_What you have to do_
Using the text on the Optimal Estimation Method, answer these three questions in full sentences.
1. What are the two disadvantages of the OEM?
2. Which two parts make up the forward model?
3. What does the covariance matrix describe?

_Passage shown_
━━━━━━━━━━━━━━━━
The OEM (Optimal Estimation Method) is generally used for retrieval of species with deep absorption lines, such as O₃. The advantage of the OEM is that all information can be extracted from the measurements, and that a complete description of the error propagation is given. The disadvantages are that OEM tends to be computationally expensive due to online radiative transfer, and that the use of a priori data makes the products more difficult to use.

In the OEM the final retrieval result is based on the measurements as well as on a priori data. The a priori data are needed as regularisation because the inversion is ill-posed, meaning that the unknowns exceed the independent information in the measurements. For the OEM, three elements are needed:

• a forward model that describes the satellite measurements for a given atmospheric state
• the a priori profiles and its error-covariance matrices
• an inversion scheme.

Forward Model

The forward model consists of a Radiative Transfer Model (RTM) and an instrument model. The radiative transfer model computes the radiances at TOA given a certain atmospheric state given by the state vector. This state vector contains the parameters that will be retrieved by the OEM, for example the ozone profile, cloud parameters and surface albedo. The RTM computes not only the radiance but also the derivative of the radiances to the state vector elements. The instrument model simulates the Level-1B as measured by the instrument. The slit function is an important part of the instrument model, as it is used to degrade the high-resolution radiances to the spectral resolution of the instrument. The output of the forward model is a simulated measured reflectance that can be compared with the measured reflectance.

A Priori Information

In the OEM, a priori information is used to regulate the ill-posed retrieval problem, making use of existing knowledge of the atmosphere and making the solution a physically meaningful result. For the OEM, an a priori state vector and co-variance matrix is needed. The covariance matrix describes the estimated uncertainty of the a priori state vector elements, as well as the correlation between the state vector elements.
━━━━━━━━━━━━━━━━
_Provided records_

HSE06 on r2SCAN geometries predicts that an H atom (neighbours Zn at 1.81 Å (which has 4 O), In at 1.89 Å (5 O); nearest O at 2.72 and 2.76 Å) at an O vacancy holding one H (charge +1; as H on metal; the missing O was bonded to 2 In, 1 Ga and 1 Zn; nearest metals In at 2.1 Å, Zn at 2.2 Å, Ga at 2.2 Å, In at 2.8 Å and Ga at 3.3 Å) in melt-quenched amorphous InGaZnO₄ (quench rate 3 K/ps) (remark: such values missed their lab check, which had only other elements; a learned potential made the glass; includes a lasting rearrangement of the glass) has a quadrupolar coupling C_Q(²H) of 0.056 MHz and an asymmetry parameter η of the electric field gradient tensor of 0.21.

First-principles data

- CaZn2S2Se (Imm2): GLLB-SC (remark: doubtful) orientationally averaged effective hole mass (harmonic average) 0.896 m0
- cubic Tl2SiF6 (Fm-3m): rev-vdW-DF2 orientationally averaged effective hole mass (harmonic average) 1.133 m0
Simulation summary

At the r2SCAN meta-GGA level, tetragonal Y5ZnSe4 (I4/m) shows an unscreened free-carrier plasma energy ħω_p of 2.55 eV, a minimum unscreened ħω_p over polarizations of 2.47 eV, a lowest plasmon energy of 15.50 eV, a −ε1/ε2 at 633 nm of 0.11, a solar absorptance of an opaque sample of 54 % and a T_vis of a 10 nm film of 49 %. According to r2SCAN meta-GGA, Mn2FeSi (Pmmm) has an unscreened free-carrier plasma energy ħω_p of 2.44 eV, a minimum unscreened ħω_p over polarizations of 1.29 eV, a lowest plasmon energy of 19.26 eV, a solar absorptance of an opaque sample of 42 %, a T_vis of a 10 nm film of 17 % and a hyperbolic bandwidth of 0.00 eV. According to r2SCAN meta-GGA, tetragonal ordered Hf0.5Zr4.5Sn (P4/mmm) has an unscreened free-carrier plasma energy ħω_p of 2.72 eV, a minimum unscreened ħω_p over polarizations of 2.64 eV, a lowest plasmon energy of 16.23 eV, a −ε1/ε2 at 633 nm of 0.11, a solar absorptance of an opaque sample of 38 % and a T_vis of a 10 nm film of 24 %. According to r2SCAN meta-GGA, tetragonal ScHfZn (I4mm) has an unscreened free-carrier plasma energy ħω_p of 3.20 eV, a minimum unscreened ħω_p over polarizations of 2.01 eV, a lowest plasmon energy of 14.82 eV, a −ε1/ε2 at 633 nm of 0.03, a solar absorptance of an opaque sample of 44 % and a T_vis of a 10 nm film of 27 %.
━━━━━━━━━━━━━━━━
_Exercise solution_
1. The OEM tends to be computationally expensive due to online radiative transfer, and the use of a priori data makes the products more difficult to use.
2. The forward model consists of a Radiative Transfer Model (RTM) and an instrument model.
3. The covariance matrix describes the estimated uncertainty of the a priori state vector elements, as well as the correlation between the state vector elements.